In 1994, while a sophomore in college, I enrolled in the class "Eyes on the Prize". The class focused on the Civil Rights Movement of the 1960's and was taught by a young African-American graduate of Georgetown, whose bi-weekly lectures were raw, honest and at times, heart-wrenching. Never in my life has a class meant more to me. I would sit in class absolutely horrified at black and white films from Selma, Montgomery and other racially torn cities and small towns in the South. Having been raised in a nearly all-white suburb in Northern New Jersey, this was all new to me. Oh, I'd heard of King and Malcolm X, but I'd never been exposed to this brutality in such a real form.
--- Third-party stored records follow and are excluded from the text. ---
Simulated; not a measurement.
{"formula": "Ti10Ga6N", "space_group": "P-31m", "property": "phonon-limited electrical resistivity", "method": {"name": "An attempt at harmonic phonons and their coupling to each spin's electrons by linear response in PBEsol, without spin–orbit coupling", "program": "dft", "known_error": "It leaves out magnons and disorder of the spins, and in our tests it gave 0.24 to 0.79 times the measured resistivities of seven magnets that are ordered at 300 K, and Fe's current a polarisation of 21%, against 77% measured in a film (arXiv:2412.20531)."}, "notes": ["It's in PBEsol since we don't run r²SCAN's linear response on magnets.", "The remaining notes are on the crystal's structure and ground state.", "r²SCAN can give a metal moments that are too large, or that the real one lacks, and can choose the wrong order."], "structure": {"cell": {"a": 7.562, "c": 5.277}, "sites": [["Ti", "2c", "1/3", "2/3", 0], ["Ti", "2d", "1/3", "2/3", 0.5], ["Ti", "6k", 0.2298, 0, 0.2375], ["Ga", "6k", 0.3999, 0, 0.7446], ["N", "1a", 0, 0, 0]], "relaxed_in": "r²SCAN", "starting_structure": "a guess, made by putting other elements into another crystal's structure, and relaxing or resizing it with learned potentials"}, "values": {"resistivity_300K_microohm_cm": null}, "ground_state": {"method": "r²SCAN", "program": "dft", "energy_above_hull_meV_per_atom": 4, "magnetic_order": "ferromagnetic"}, "notes_on_the_results": {"notes": ["No value is given. PBEsol loses its moments, so the response would be of another state than the ground state's. Either state may be the real one."]}, "run_times": {"this_property": ["PBEsol single point, 2 runs (17 atoms): 22 s (45 k-points, spin-polarised) and 25 s (490 k-points) on 4 vCPUs (AMD EPYC).", "PBEsol single point (17 atoms, 490 k-points, spin-polarised): 21 s on 16 vCPUs (AMD EPYC).", "PBEsol relaxation (17 atoms, 175 k-points, 6 steps): 11 s on 16 vCPUs (AMD EPYC).", "Together these used 12 vCPU-minutes."]}}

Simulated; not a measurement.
{"formula": "La2Ge2Te", "space_group": "R-3m", "property": "electric field gradients and quadrupole couplings", "method": {"name": "r²SCAN+rVV10", "program": "dft", "known_error": "In our tests on 74 crystals, 83 quadrupole couplings of various elements lay typically 10% from the measured ones, and within 25% four times in five, though small ones can be far off."}, "notes": ["The gradients are for atoms at rest. Vzz is the tensor's principal value of largest size. A coupling is the size of eQVzz/h, for the isotope's tabulated quadrupole moment Q (Stone, IAEA, INDC(NDS)-0833, 2021).", "Spin–orbit coupling is left out, which can move the gradients at and beside Te. In our tests it moved some heavy elements' by next to nothing, and Bi's in Bi₂Se₃ by over half."], "caution": "Some of these results are doubtful; see the notes after them.", "values": {"sites": {"La": {"Vzz_1e21_V_per_m2": -1.41, "asymmetry": 0.05, "Vzz_axis": "along c", "isotope": "139La", "quadrupole_coupling_size_MHz": 7.02, "highest_NQR_line_MHz": 1.5}, "Ge": {"Vzz_1e21_V_per_m2": -11.2, "asymmetry": 0.01, "isotope": "73Ge", "quadrupole_coupling_size_MHz": 53.0, "highest_NQR_line_MHz": 8.84}, "Te": {"Vzz_1e21_V_per_m2": 1.15, "asymmetry": 0.06}}}, "structure": {"cell": {"a": 4.412, "c": 24.803}, "sites": [["La", "6c", 0, 0, 0.4178], ["Ge", "6c", 0, 0, 0.1716], ["Te", "3a", 0, 0, 0]], "relaxed_in": "r²SCAN+rVV10", "starting_structure": "a calculated one from the Alexandria database"}, "ground_state": {"method": "r²SCAN+rVV10", "program": "dft", "energy_above_hull_meV_per_atom": 0, "magnetic_order": "none"}, "notes_on_the_results": {"notes": ["At Ge and Te, a coarser mesh of k-points may change the gradient by up to a quarter, or by 0.04 × 10²¹ V/m² where it is small.", "The remaining notes are on the crystal's structure and ground state.", "The crystal's relaxation began in space group C2/m with 5 atoms in the primitive cell, and ended within 0.03 Å of the higher symmetry of space group R-3m."]}, "run_times": {"this_property": ["r²SCAN+rVV10 single point with electric field gradients, 2 runs (5 atoms): 16 s (3,249 k-points) and 18 s (1,575 k-points) on 16 vCPUs (AMD EPYC)."]}}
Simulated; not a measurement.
{"formula": "LaNi9In2", "space_group": "P4/mbm", "property": "Bader charges", "method": {"name": "r²SCAN, with Bader's analysis of the density", "program": "our DFT code", "known_error": "In our tests on over 100 crystals, our DFT code's and VASP's mean charges of an element differed by 0.01 e in the median, and by about 0.3 e at most, in perchlorates, where our DFT code's match a calculation with all the electrons."}, "notes": ["Sites are numbered by element in the order of the structure's list, and are given only where an element's atoms differ by 0.05 e or more.", "A Bader charge is not an oxidation state: in a salt it's usually smaller, and in an alloy it also counts how the atoms share the space.", "Our own script averages the atoms' charges, and gives any maximum of the density on a bond between two like atoms of a non-metal or metalloid to those atoms.", "Electrons between the atoms, as in an electride, count as an atom's unless the density has a maximum there.", "The remaining notes are on the crystal's structure and ground state.", "r²SCAN can give a metal moments that are too large, or that the real one lacks, and can choose the wrong order."], "values": {"mean_charges_e": {"La": 1.47, "Ni": -0.25, "In": 0.4}, "charges_of_unlike_sites_e": {"Ni1": -0.15, "Ni2": -0.2, "Ni3": -0.33}, "mean_basin_volumes_Å3": {"La": 19.5, "Ni": 12.6, "In": 16.3}}, "structure": {"cell": {"a": 8.23, "c": 4.892}, "sites": [["La", "2a", 0, 0, 0], ["Ni", "2c", 0, 0.5, 0.5], ["Ni", "8j", 0.0671, 0.2104, 0.5], ["Ni", "8k", 0.1756, 0.6756, 0.2543], ["In", "4g", 0.3766, 0.8766, 0]], "relaxed_in": "r²SCAN", "starting_structure": "a calculated one from the Materials Project"}, "ground_state": {"method": "r²SCAN", "program": "our DFT code", "energy_above_hull_meV_per_atom": 0, "magnetic_order": "antiferromagnetic"}, "run_times": {"this_property": ["Our DFT code, r²SCAN single point with Bader charges (48 atoms, 150 k-points, spin-polarised): 3.4 min on 16 vCPUs (AMD EPYC)."]}}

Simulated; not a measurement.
{"formula": "Na3ScAs2Se6", "space_group": "C2/m", "property": "spin–orbit splittings at the band edges", "method": {"name": "r²SCAN with spin–orbit coupling", "program": "dft", "known_error": "In our tests on 11 semiconductors with no atom heavier than tellurium, r²SCAN's split-off energies were typically 5% under the measured ones (in Carrier and Wei, arXiv:cond-mat/0403409), while its gaps are usually too narrow, and its spin splittings have had only one test against measurement (Sakano et al., arXiv:1205.3005)."}, "notes": ["The bands, and so the gap, were made self-consistent with spin–orbit coupling, with no atom moved.", "The crystal has an inversion, which with time reversal keeps every level twofold, so no band's spins are split.", "Coordinates of k are in the reciprocal axes of the conventional cell.", "The remaining notes are on the crystal's structure and ground state.", "The gap in r²SCAN is typically 20 to 30% too narrow, by our tests."], "values": {"r²SCAN_gap_without_the_coupling_eV": 1.76, "r²SCAN_gap_with_the_coupling_eV": 1.73, "valence_top_at": "zone-boundary point k = (0, 1, 0)", "conduction_bottom_at": "zone-boundary point k = (0, 0, 0.5)", "valence_spin_splitting_meV": 0, "valence_spin_splitting_coefficient_α_eV_Å": 0, "conduction_spin_splitting_meV": 0, "conduction_spin_splitting_coefficient_α_eV_Å": 0}, "structure": {"cell": {"a": 6.809, "b": 11.799, "c": 7.251, "beta": 108.24}, "sites": [["Na", "2a", 0, 0, 0], ["Na", "4g", 0, 0.3307, 0], ["Sc", "2d", 0, 0.5, 0.5], ["As", "4h", 0, 0.1667, 0.5], ["Se", "4i", 0.2384, 0, 0.7182], ["Se", "8j", 0.2394, 0.3327, 0.7165]], "relaxed_in": "r²SCAN", "starting_structure": "a calculated one from the Alexandria database"}, "ground_state": {"method": "r²SCAN", "program": "dft", "energy_above_hull_meV_per_atom": 54, "magnetic_order": "none"}, "notes_on_the_results": {"notes": ["Without the coupling, neither edge is a threefold level that lies clear of the other bands, so no split-off energy is given."]}, "run_times": {"this_property": ["r²SCAN+SOC single point with band energies (12 atoms, 36 k-points, with a search for the band edges over many further k-points): 17 s on 16 vCPUs (Intel Xeon)."]}}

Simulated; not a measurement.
{"formula": "UO2(SeO3)", "space_group": "P2_1/m", "property": "lattice thermal conductivity", "of": {"temperature_K": 300}, "method": {"name": "harmonic phonons by finite displacements in r²SCAN+rVV10", "program": "Our DFT code for the forces and phonopy 4.13 for the interpolation, with our own scripts for the force constants and sums", "known_error": "In our tests of r²SCAN, 11 of 136 crystals with a measured structure had an imaginary mode, and in 7 crystals whose lowest mode was at 20i to 73i cm⁻¹, VASP's lay within 9 cm⁻¹ of it."}, "notes": ["Wavevectors q are in the reciprocal axes of the conventional cell.", "The vibrations are calculated without spin–orbit coupling, which can shift them with such heavy atoms.", "The remaining notes are on the crystal's structure and ground state.", "Where empty 5f levels set the gap, that in r²SCAN+rVV10 can be far narrower than a hybrid functional's, and we haven't tested it against measurement.", "With spin–orbit coupling a gap in r²SCAN+rVV10 is usually too narrow, so it needn't be nearer the real one than the gap without."], "caution": "Some of these results are doubtful; see the notes after them.", "values": {"conductivity_W_per_m_K": null}, "structure": {"cell": {"a": 4.231, "b": 9.284, "c": 5.282, "beta": 93.17}, "sites": [["U", "2a", 0, 0, 0], ["Se", "2e", 0.3944, 0.25, 0.6739], ["O", "2e", 0.0191, 0.25, 0.782], ["O", "4f", 0.0159, 0.0961, 0.29], ["O", "4f", 0.4991, 0.6041, 0.1406]], "relaxed_in": "r²SCAN+rVV10", "starting_structure": "a measured one from the Crystallography Open Database"}, "ground_state": {"method": "r²SCAN+rVV10", "program": "our DFT code", "energy_above_hull_meV_per_atom": 0, "magnetic_order": "none"}, "notes_on_the_results": {"notes": ["No conductivity was calculated, since the Boltzmann equation needs every phonon to be real.", "There are imaginary modes at 1 of the 8 wavevectors that were calculated. The lowest calculated mode is 58i cm⁻¹ at q = (1/2, 0, 0). It has 99% of its kinetic energy on O. O moves furthest. So the crystal would distort at 0 K, unless zero-point motion prevents it. Heat can make such a structure stable, which harmonic phonons can't show."]}, "run_times": {"this_property": ["Our DFT code, r²SCAN+rVV10 single point (14 atoms, 128 k-points): 32 s on 4 vCPUs (AMD EPYC).", "Our DFT code, r²SCAN+rVV10 single point, 109 runs: from 10 s (14 atoms, 128 k-points) to 29 s (28 atoms, 64 k-points) on 16 vCPUs (AMD EPYC), summing to 38 min.", "Our DFT code, r²SCAN DFPT permittivity and Born charges with their ground state (14 atoms, 90 k-points, 144-point k-mesh for the field's response in a reduced basis, 320-point k-mesh for the sum of the electric susceptibility): 2.1 min on 16 vCPUs (AMD EPYC).", "phonopy, phonon spectrum and thermal properties from given force constants (14 atoms): 5 s on 4 vCPUs (AMD EPYC).", "phonopy, phonon density of states from given force constants (14 atoms): 3 s on 4 vCPUs (AMD EPYC).", "Together these used 11 vCPU-hours."]}}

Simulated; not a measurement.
{"formula": "Ti(SO4)2", "space_group": "R3", "property": "Bader charges", "method": {"name": "r²SCAN, with Bader's analysis of the density", "program": "our DFT code", "known_error": "In our tests on over 100 crystals, our DFT code's and VASP's mean charges of an element differed by 0.01 e in the median, and by about 0.3 e at most, in perchlorates, where our DFT code's match a calculation with all the electrons."}, "notes": ["A Bader charge is not an oxidation state: in a salt it's usually smaller, and in an alloy it also counts how the atoms share the space.", "Our own script averages the atoms' charges, and gives any maximum of the density on a bond between two like atoms of a non-metal or metalloid to those atoms.", "The remaining notes are on the crystal's structure and ground state.", "The gap in r²SCAN is typically 20 to 30% too narrow, by our tests."], "caution": "The crystal's structure or ground state is in some doubt; see the notes after the results.", "values": {"mean_charges_e": {"Ti": 2.45, "S": 4.1, "O": -1.33}, "mean_basin_volumes_Å3": {"Ti": 6.9, "S": 3.6, "O": 15.8}}, "structure": {"cell": {"a": 8.34, "c": 22.113}, "sites": [["Ti", "3a", 0, 0, 0], ["Ti", "3a", 0, 0, 0.2105], ["Ti", "3a", 0, 0, 0.4967], ["S", "9b", 0.0109, 0.2835, 0.1045], ["S", "9b", 0.0491, 0.6706, 0.272], ["O", "9b", 0.0066, 0.1866, 0.4425], ["O", "9b", 0.0214, 0.8193, 0.5482], ["O", "9b", 0.052, 0.2055, 0.1595], ["O", "9b", 0.0753, 0.2178, 0.0513], ["O", "9b", 0.082, 0.5091, 0.4341], ["O", "9b", 0.1571, 0.7031, 0.9234], ["O", "9b", 0.1773, 0.7477, 0.3201], ["O", "9b", 0.1847, 0.7375, 0.6179]], "relaxed_in": "r²SCAN", "starting_structure": "a calculated one from the Materials Project"}, "ground_state": {"method": "r²SCAN", "program": "our DFT code", "energy_above_hull_meV_per_atom": 13, "magnetic_order": "none"}, "notes_on_the_results": {"notes": ["The basins leave out 5% of the cell, where the density is under 0.001 electrons per bohr³.", "The remaining notes are on the crystal's structure and ground state.", "The crystal lies 13 meV per atom above another structure of this formula, one from our own calculations in space group P-3."]}, "run_times": {"this_property": ["Our DFT code, r²SCAN single point with Bader charges (33 atoms, 98 k-points): 34 s on 16 vCPUs (AMD EPYC)."]}}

I went on to read Charles Johnson, Richard Wright, and ultimately switched majors from English to Sociology (with a focus on Black Studies). I read Marx and Engel, Adam Smith and Camus. I rushed to my capital punishment class. I joined Amnesty International. My entire being was being shaped from 1994-1996, influenced by books and professors such as David Karp and Henry Blackwell. I left college in 1996 with a clear understanding of not only who'd I'd become, but who I'd always been.
Prior to the 2000 election, I recall a profile of Al Gore in the New York Times. My memory's a bit hazy, but the article covered a fundraiser on Long Island that was a who's-who of big business and big money. Evidently, when it was time for Gore to address the room, he was nowhere to be found. About 30 minutes later, one of his staffers located him on a hill about 100 yards from the banquet. Gore was lying on a hill by himself, staring up at the sky. He had to be pulled back to the event. It's a minor story, but I remember how much I could relate.
In 2004, I abandoned my job for eight months to volunteer for the Kerry campaign. Almost every day, I felt amongst like-minded folks. I felt a part of something that I'd always searched for. I saw Kerry speak once in Queens, New York, and unlike most, I found him to be genuine, stalwart and ready. Despite the loss in November, once again, this experience only furthered my self-growth.
And now 2008. With over a decade of maturation behind me, Barack Obama and Joe Biden is the dream ticket. Two progressives who've fought for the issues that are central to the democratic cause. Over the next two months, we'll likely experience some shifts towards the center, but make no mistake, if elected, this administration is it. This is the absolute antithesis of Bush and Reagan. This is deeper than Clinton or Carter. A victory remains a near coin toss, but if Obama/Biden are anointed on 11.4.08, it will be the greatest political victory of my lifetime. Everything that resides inside will finally have more than just a voice; it will have a fighting chance.